In Dan W. Puchniak, Harald Baum and Luke Nottage (eds.), Independent Directors in Asia: A Historical, Contextual and Comparative Approach (Cambridge: Cambridge University Press, 2017)
34 Pages Posted: 23 Mar 2016 Last revised: 23 May 2018
Date Written: March 21, 2016
In this paper we explore the application and evolution of board independence in India, where concentration of shareholdings in public companies is the norm, what effects it has had, and how one might make the best use of the board independence concept in the Indian environment. Following India’s liberalization in the early 1990s, the first foray into board independence came in the form of a voluntary code recommended by the Confederation of Indian Industry, which was later on adopted in a revised form by the Securities and Exchange Board of India (SEBI) as a mandatory requirement. This formal phase was influenced by developments around the world, thereby displaying signs of a legal transplant. However, we argue that the formal independence requirements gave rise to considerable doubts as to the functional impact of independent directors.
We also discuss the most recent set of reforms to corporate law in India which are moving away from the earlier conception of board independence imported into India and towards greater functionality by adapting the concept to the environment in India. A new legislation, the Companies Act, 2013, provides extensive powers and responsibilities and imposes significant liabilities on independent directors that transform their role to one that emphasizes monitoring.
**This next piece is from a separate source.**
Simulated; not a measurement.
{"series": "interstitial H in a stack of amorphous HfO₂ on amorphous InGaZn₄O₇, by its depth at interface 1, amorphous InGaZn₄O₇ under amorphous HfO₂", "what_changes": "its depth, and with it the local bonds and strain, and the potential of any built-in field, which in a glass is an accident of this small cell", "about": "These values are gathered from the members' own records, and the series may have further members that aren't given here. A pair of members is compared in the methods that have both. The methods disagree on it if two put it in opposite orders, each by more than any stated margin, and it's otherwise too close to tell if one is within that margin. Signs are counted likewise. A percentage is null where the mean size is within the margin. Agreement between methods doesn't show that they're right.", "quantities": [{"quantity": "the formation energy of charge −1, in eV, with atoms exchanged with their elements and the Fermi level at the valence edge of amorphous InGaZn₄O₇", "methods_and_checks": ["Plane-wave PAW DFT, with waves that fade out about a cutoff of 510 eV and end at 561, the one k-point (¼, ¼, ¼) and 0.01 eV of Gaussian smearing. The meta-GGA r²SCAN and the screened hybrid HSE06 each relaxed all the atoms, at a fixed lattice. Each cell is a periodic stack of 200 to 350 atoms or so, and a charge's images are corrected for in a model of layered dielectrics. Each charge has the lowest form that a search found near that site with the charge kept at the defect. Where a level lies outside the stack's gap, one of its charges is only metastable, and may lie several eV over a form that gives its carrier to the bands. A layer's band edges are calculated apart, in the same functional on a k-mesh, and lined up by the potential at its inner atoms. They are the bulk material's, and lack a thin layer's confinement, though a monolayer's are those of the lone sheet. A crystal's have r²SCAN's shift from spin–orbit coupling, which nothing else has, and a glass's lie in the tails of its bands. Against 10 measured levels of dangling bonds at Si and SiC under SiO₂, HSE06 was 0.58 eV off on average (28% of the gap). That failed our check, as it did no better between like cases than predicting no change. On Si its +1/0 levels were on average 0.31 eV too low (28%), and its 0/−1 levels 0.13 eV too high (12%). On SiC those of a C adatom over a second-layer C, which may not be the measured centre, were 2.01 eV too high (62%). Against 46 measured levels of main-group defects in bulk crystals, placed in the middle of such stacks' channels, HSE06 gave a value for 43, and was 0.13 eV off on average (7% of the gap). That missed our marks, but beat predicting no change between like cases. Against 24 measured levels of transition metals placed likewise, HSE06 was 0.18 eV off on average (13% of the gap). That passed our check. Against 9 measured levels in insulators, which are less surely assigned, HSE06 gave a value for 7, and was 0.54 eV off on average (8% of the insulator's calculated gap), mostly too low. That missed our marks, but beat predicting no change between like cases. Against 36 measured valence offsets at insulators, HSE06 was 0.73 eV off on average (36% of their size), mostly too low. That missed our marks, but beat predicting no change between like cases. HSE06's isotropic hyperfine couplings were a median of 22% from 9 measured ones. That missed our marks, but beat predicting no change between like cases."], "members": [{"member": "6.1 Å into the amorphous InGaZn₄O₇ from interface 1, amorphous InGaZn₄O₇ under amorphous HfO₂ (started beside O86)", "HSE06": 3.78, "HISS": 4.3, "r²SCAN": 2.86}, {"member": "3.3 Å into the amorphous InGaZn₄O₇ from interface 1, amorphous InGaZn₄O₇ under amorphous HfO₂ (started beside O84)", "note": "In a cell of twice the area, charge 0 didn't stay at the defect or gave no result, so it may be bound only by the small cell.", "HSE06": 3.83, "HISS": 4.46, "r²SCAN": 2.86}, {"member": "1.1 Å into the amorphous InGaZn₄O₇ from interface 1, amorphous InGaZn₄O₇ under amorphous HfO₂ (started beside O191)", "HSE06": 3.66, "HISS": 4.27, "r²SCAN": 2.68}, {"member": "1.1 Å into the amorphous InGaZn₄O₇ from interface 1, amorphous InGaZn₄O₇ under amorphous HfO₂ (started beside O236)", "HSE06": 3.66, "HISS": 4.27, "r²SCAN": 2.68}, {"member": "1.0 Å into the amorphous InGaZn₄O₇ from interface 1, amorphous InGaZn₄O₇ under amorphous HfO₂ (started beside O92)", "HSE06": 3.57, "HISS": 4.11, "r²SCAN": 2.69}, {"member": "1.0 Å into the amorphous InGaZn₄O₇ from interface 1, amorphous InGaZn₄O₇ under amorphous HfO₂ (started beside O142)", "HSE06": 3.57, "HISS": 4.11, "r²SCAN": 2.69}, {"member": "1.0 Å into the amorphous InGaZn₄O₇ from interface 1, amorphous InGaZn₄O₇ under amorphous HfO₂ (started beside O238)", "HSE06": 3.57, "HISS": 4.11, "r²SCAN": 2.68}, {"member": "5.3 Å into the amorphous HfO₂ from interface 1, amorphous InGaZn₄O₇ under amorphous HfO₂ (started beside O96)", "note": "Its own record counts from the other face of amorphous InGaZn₄O₇, whose edge differs by -0.03 eV in HSE06.", "HSE06": 4.5, "HISS": 5.14, "r²SCAN": 3.57}], "agreement": {"margin": 0.05, "all methods": {"on_each_member's_sign": {"agree": 8, "disagree": 0}, "on_each_pair's_order": {"agree": 15, "disagree": 0, "too_close_to_tell": 13}}, "HISS against HSE06": {"on_each_member's_sign": {"agree": 8, "disagree": 0}, "on_each_pair's_order": {"agree": 21, "disagree": 0, "too_close_to_tell": 7}, "mean_difference": 0.579, "mean_absolute_difference_as_percent_of_the_mean_size": 15.4, "mean_absolute_difference_in_changes_between_members_as_percent_of_their_mean_size": 18.6}, "r²SCAN against HSE06": {"on_each_member's_sign": {"agree": 8, "disagree": 0}, "on_each_pair's_order": {"agree": 17, "disagree": 0, "too_close_to_tell": 11}, "mean_difference": -0.929, "mean_absolute_difference_as_percent_of_the_mean_size": 24.7, "mean_absolute_difference_in_changes_between_members_as_percent_of_their_mean_size": 17.2}}}, {"quantity": "the level +1/−1, in eV over the valence edge of amorphous InGaZn₄O₇", "methods_and_checks": ["Plane-wave PAW DFT, with waves that fade out about a cutoff of 510 eV and end at 561, the one k-point (¼, ¼, ¼) and 0.01 eV of Gaussian smearing. The meta-GGA r²SCAN and the screened hybrid HSE06 each relaxed all the atoms, at a fixed lattice. Each cell is a periodic stack of 200 to 350 atoms or so, and a charge's images are corrected for in a model of layered dielectrics. Each charge has the lowest form that a search found near that site with the charge kept at the defect. Where a level lies outside the stack's gap, one of its charges is only metastable, and may lie several eV over a form that gives its carrier to the bands. A layer's band edges are calculated apart, in the same functional on a k-mesh, and lined up by the potential at its inner atoms. They are the bulk material's, and lack a thin layer's confinement, though a monolayer's are those of the lone sheet. A crystal's have r²SCAN's shift from spin–orbit coupling, which nothing else has, and a glass's lie in the tails of its bands. Against 10 measured levels of dangling bonds at Si and SiC under SiO₂, HSE06 was 0.58 eV off on average (28% of the gap). That failed our check, as it did no better between like cases than predicting no change. On Si its +1/0 levels were on average 0.31 eV too low (28%), and its 0/−1 levels 0.13 eV too high (12%). On SiC those of a C adatom over a second-layer C, which may not be the measured centre, were 2.01 eV too high (62%). Against 46 measured levels of main-group defects in bulk crystals, placed in the middle of such stacks' channels, HSE06 gave a value for 43, and was 0.13 eV off on average (7% of the gap). That missed our marks, but beat predicting no change between like cases. Against 24 measured levels of transition metals placed likewise, HSE06 was 0.18 eV off on average (13% of the gap). That passed our check. Against 9 measured levels in insulators, which are less surely assigned, HSE06 gave a value for 7, and was 0.54 eV off on average (8% of the insulator's calculated gap), mostly too low. That missed our marks, but beat predicting no change between like cases. Against 36 measured valence offsets at insulators, HSE06 was 0.73 eV off on average (36% of their size), mostly too low. That missed our marks, but beat predicting no change between like cases. HSE06's isotropic hyperfine couplings were a median of 22% from 9 measured ones. That missed our marks, but beat predicting no change between like cases."], "members": [{"member": "in charge +1, 5.8 Å into the amorphous InGaZn₄O₇ from interface 1, amorphous InGaZn₄O₇ under amorphous HfO₂; in charge −1, 6.1 Å into the amorphous InGaZn₄O₇ from interface 1, amorphous InGaZn₄O₇ under amorphous HfO₂ (started beside O86)", "HSE06": 3.18, "HISS": 3.75, "TASK": 2.35, "r²SCAN": 2.24}, {"member": "in charge +1, 2.7 Å into the amorphous InGaZn₄O₇ from interface 1, amorphous InGaZn₄O₇ under amorphous HfO₂; in charge −1, 3.3 Å into the amorphous InGaZn₄O₇ from interface 1, amorphous InGaZn₄O₇ under amorphous HfO₂ (started beside O84)", "note": "In a cell of twice the area, charge 0 didn't stay at the defect or gave no result, so it may be bound only by the small cell.", "HSE06": 3.4, "HISS": 4.02, "TASK": 2.51, "r²SCAN": 2.44}, {"member": "in charge +1, 1.1 Å into the amorphous InGaZn₄O₇ from interface 1, amorphous InGaZn₄O₇ under amorphous HfO₂; in charge −1, 1.0 Å into the amorphous InGaZn₄O₇ from interface 1, amorphous InGaZn₄O₇ under amorphous HfO₂ (started beside O92)", "HSE06": 3.26, "HISS": 3.85, "TASK": 2.5, "r²SCAN": 2.35}, {"member": "in charge +1, 1.1 Å into the amorphous InGaZn₄O₇ from interface 1, amorphous InGaZn₄O₇ under amorphous HfO₂; in charge −1, 1.0 Å into the amorphous InGaZn₄O₇ from interface 1, amorphous InGaZn₄O₇ under amorphous HfO₂ (started beside O142)", "HSE06": 3.26, "HISS": 3.85, "TASK": 2.5, "r²SCAN": 2.35}, {"member": "in charge +1, 1.1 Å into the amorphous HfO₂ from interface 1, amorphous InGaZn₄O₇ under amorphous HfO₂; in charge −1, 1.0 Å into the amorphous InGaZn₄O₇ from interface 1, amorphous InGaZn₄O₇ under amorphous HfO₂ (started beside O238)", "HSE06": 3.25, "HISS": 3.82, "TASK": 2.43, "r²SCAN": 2.33}, {"member": "in charge +1, 1.8 Å into the amorphous HfO₂ from interface 1, amorphous InGaZn₄O₇ under amorphous HfO₂; in charge −1, 1.1 Å into the amorphous InGaZn₄O₇ from interface 1, amorphous InGaZn₄O₇ under amorphous HfO₂ (started beside O191)", "HSE06": 3.29, "HISS": 3.91, "TASK": 2.43, "r²SCAN": 2.31}, {"member": "in charge +1, 3.4 Å into the amorphous HfO₂ from interface 1, amorphous InGaZn₄O₇ under amorphous HfO₂; in charge −1, 1.1 Å into the amorphous InGaZn₄O₇ from interface 1, amorphous InGaZn₄O₇ under amorphous HfO₂ (started beside O236)", "HSE06": 3.51, "HISS": 4.13, "TASK": 2.71, "r²SCAN": 2.54}, {"member": "in charge +1, 3.3 Å into the amorphous HfO₂ from interface 1, amorphous InGaZn₄O₇ under amorphous HfO₂; in charge −1, 5.3 Å into the amorphous HfO₂ from interface 1, amorphous InGaZn₄O₇ under amorphous HfO₂ (started beside O96)", "note": "Its own record counts from the other face of amorphous InGaZn₄O₇, whose edge differs by -0.03 eV in HSE06.", "HSE06": 3.99, "HISS": 4.61, "TASK": 3.29, "r²SCAN": 3.03}], "agreement": {"margin": 0.05, "all methods": {"on_each_member's_sign": {"agree": 8, "disagree": 0}, "on_each_pair's_order": {"agree": 20, "disagree": 2, "too_close_to_tell": 6}}, "HISS against HSE06": {"on_each_member's_sign": {"agree": 8, "disagree": 0}, "on_each_pair's_order": {"agree": 22, "disagree": 0, "too_close_to_tell": 6}, "mean_difference": 0.6, "mean_absolute_difference_as_percent_of_the_mean_size": 17.7, "mean_absolute_difference_in_changes_between_members_as_percent_of_their_mean_size": 9.7}, "TASK against HSE06": {"on_each_member's_sign": {"agree": 8, "disagree": 0}, "on_each_pair's_order": {"agree": 20, "disagree": 0, "too_close_to_tell": 8}, "mean_difference": -0.802, "mean_absolute_difference_as_percent_of_the_mean_size": 23.7, "mean_absolute_difference_in_changes_between_members_as_percent_of_their_mean_size": 27.8}, "r²SCAN against HSE06": {"on_each_member's_sign": {"agree": 8, "disagree": 0}, "on_each_pair's_order": {"agree": 22, "disagree": 0, "too_close_to_tell": 6}, "mean_difference": -0.944, "mean_absolute_difference_as_percent_of_the_mean_size": 27.8, "mean_absolute_difference_in_changes_between_members_as_percent_of_their_mean_size": 12.5}}}, {"quantity": "the formation energy of charge +1, in eV, with atoms exchanged with their elements and the Fermi level at the valence edge of amorphous InGaZn₄O₇", "methods_and_checks": ["Plane-wave PAW DFT, with waves that fade out about a cutoff of 510 eV and end at 561, the one k-point (¼, ¼, ¼) and 0.01 eV of Gaussian 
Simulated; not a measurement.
{"formula": "AuSbS2", "space_group": "P-1", "property": "relaxed structure and formation energy", "method": {"name": "r²SCAN+rVV10", "program": "our DFT code", "known_error": "On layered crystals in our tests, it missed measured formation enthalpies by 0.08 eV per atom and volumes by 1.9% on average. Its competing phases and elements may have used any of our builds. Put on one zero, their energies agreed within 0.13 meV per atom in nine of ten, but about one magnetic run in fifty ended in another state."}, "notes": ["The values with spin–orbit coupling rest on a further run, with no atom moved. All the others leave it out. In our tests on six compounds, our DFT code and VASP differed by 0.01 eV per atom on average in the coupling's effect on the formation energy.", "The hull is built from a list of measured and predicted phases of these elements, in the same method. Most of those were relaxed by a learned potential and then loosely by DFT, which in a few left the potential's cell as it was.", "In our tests the cohesive energies of 22 transition metals missed by 0.4 eV per atom on average, and a compound carries its elements' errors in proportion.", "A label such as S1 counts that element's sites, in the structure's order.", "The formation energy is relative to fcc Au, rhombohedral Sb and orthorhombic S₈.", "The gap in r²SCAN+rVV10 is typically 20 to 30% too narrow, by our tests."], "caution": "Some of these results are doubtful; see the notes after them.", "structure": {"cell": {"a": 5.561, "b": 6.46, "c": 6.531, "alpha": 117.8, "beta": 84.66, "gamma": 100.7}, "sites": [["Au", "2i", 0.0389, 0.472, 0.2285], ["Sb", "2i", 0.3577, 0.1092, 0.3129], ["S", "2i", 0.2295, 0.8757, 0.8613], ["S", "2i", 0.4037, 0.7206, 0.2735]], "relaxed_in": "r²SCAN+rVV10", "before_relaxation": {"source": "a calculated one from the Alexandria database", "space_group": "P-1", "cell": {"a": 6.05, "b": 6.531, "c": 6.749, "alpha": 103.69, "beta": 99.54, "gamma": 104.16}, "sites": [["Au", "2i", 0.05, 0.4612, 0.2473], ["Sb", "2i", 0.3917, 0.0891, 0.2547], ["S", "2i", 0.2169, 0.8841, 0.8275], ["S", "2i", 0.4035, 0.7316, 0.3191]]}}, "values": {"formation_energy_eV_per_atom": -0.136, "energy_above_hull_meV_per_atom": 86, "cohesive_energy_eV_per_atom": 3.33, "band_gap_eV": 1.28, "gap_is_direct": false, "least_direct_gap_eV": 1.35, "density_g_per_cm3": 6.23, "volume_Å3_per_atom": 25.49, "magnetic_order": "none", "formation_energy_with_spin_orbit_eV_per_atom": -0.121, "band_gap_with_spin_orbit_eV": 1.21, "least_direct_gap_with_spin_orbit_eV": 1.31, "dimensions_of_bonding": 2, "is_polar": false, "nearest_neighbours_Å": {"Au–S": 2.29, "Sb–S": 2.46}, "neighbours": {"Au": "2 S at 2.29 and 2.30 Å (159° apart)", "Sb": "4 S at 2.46 to 2.76 Å [SbS₄, all to one side, with angles of 81 to 164°]", "S1": "1 Au at 2.30 Å and 2 Sb at 2.47 and 2.71 Å", "S2": "1 Au at 2.29 Å and 2 Sb at 2.46 and 2.76 Å"}, "shortest_distances_of_other_pairs_Å": {"Au–Au": 3.25, "Au–Sb": 3.44, "Sb–Sb": 3.9}, "lowest_mixture_of_other_formulas": [{"formula": "Au3SbS3", "space_group": "R3c", "share_of_atoms": 0.583, "formation_energy_eV_per_atom": -0.152, "structure_is_by_analogy": true}, {"formula": "Sb2S3", "space_group": "Pnma", "share_of_atoms": 0.417, "formation_energy_eV_per_atom": -0.319, "structure_is_from": "the Materials Project"}], "energy_above_that_mixture_meV_per_atom": 86}, "notes_on_the_results": {"notes": ["DFT reaches this structure both by itself and after a learned potential has taken the relaxation's first steps. No distortion of lower symmetry was looked for, except any that an order of spins or orbitals brings, so the crystal may be unstable against one.", "The crystal's relaxation moved far from the starting structure.", "Through its 4 S, Sb shares edges with 2 Sb. That count leaves out Au.", "The strongest bonds, judged by their lengths, form layers, and the shortest contact between those is S–S at 3.21 Å.", "Another structure of this formula, one built by analogy in space group C2/c, lies 39 meV per atom below the crystal. That structure has a formation energy of −0.175 eV per atom and 24.8 Å³ per atom, and is listed with 16 atoms in its primitive cell. On its own mesh of k-points, that structure's gap is 1.3 eV in r²SCAN+rVV10.", "No moments survive from a start with parallel spins.", "The band gap is indirect, from a point near k = (−0.18, 0.15, 0.09) to the zone-boundary point k = (0.5, −0.5, 0.5). The least direct gap lies at the zone-boundary point k = (0.5, −0.5, 0). Here k is in the reciprocal axes of the conventional cell."]}, "run_times": {"relaxation_and_ground_state": ["The learned potential PET-MAD, first guess at the structure, which DFT may not use (8 atoms): 22 s on 4 vCPUs (Intel Xeon).", "Our DFT code, r²SCAN+rVV10 single point, 3 runs (8 atoms): from 9 s (36 k-points) to 20 s (48 k-points, spin-polarised) on 4 vCPUs (AMD EPYC), summing to 43 s.", "Our DFT code, r²SCAN+rVV10 relaxation, 5 runs (8 atoms): from 10 s (36 k-points, 8 steps) to 33 s (210 k-points, 10 steps) on 16 vCPUs (AMD EPYC), summing to 84 s.", "Our DFT code, r²SCAN+rVV10 single point with band energies (8 atoms, 48 k-points, bands at 179 k-points): 10 s on 16 vCPUs (AMD EPYC).", "Our DFT code, r²SCAN+rVV10 single point with band energies, 2 runs (8 atoms, 48 k-points): 13 s (bands at 53 k-points) and 14 s (bands at 45 k-points) on 4 vCPUs (AMD EPYC).", "Our DFT code, r²SCAN+rVV10+SOC single point with band energies (8 atoms, 36 k-points, bands at 13 k-points): 9 s on 16 vCPUs (AMD EPYC).", "Together these used 34 vCPU-minutes."]}}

Interestingly, this transformation in India is not the result of international developments, such as the global financial crisis, that called into question the role of independent directors, but the result of internal systemic shocks due to local corporate governance scandals. Although these steps are positive, much is still required before board independence becomes more effective in India. We conclude with some suggested reforms that may further push the board independence concept towards greater effectiveness in India.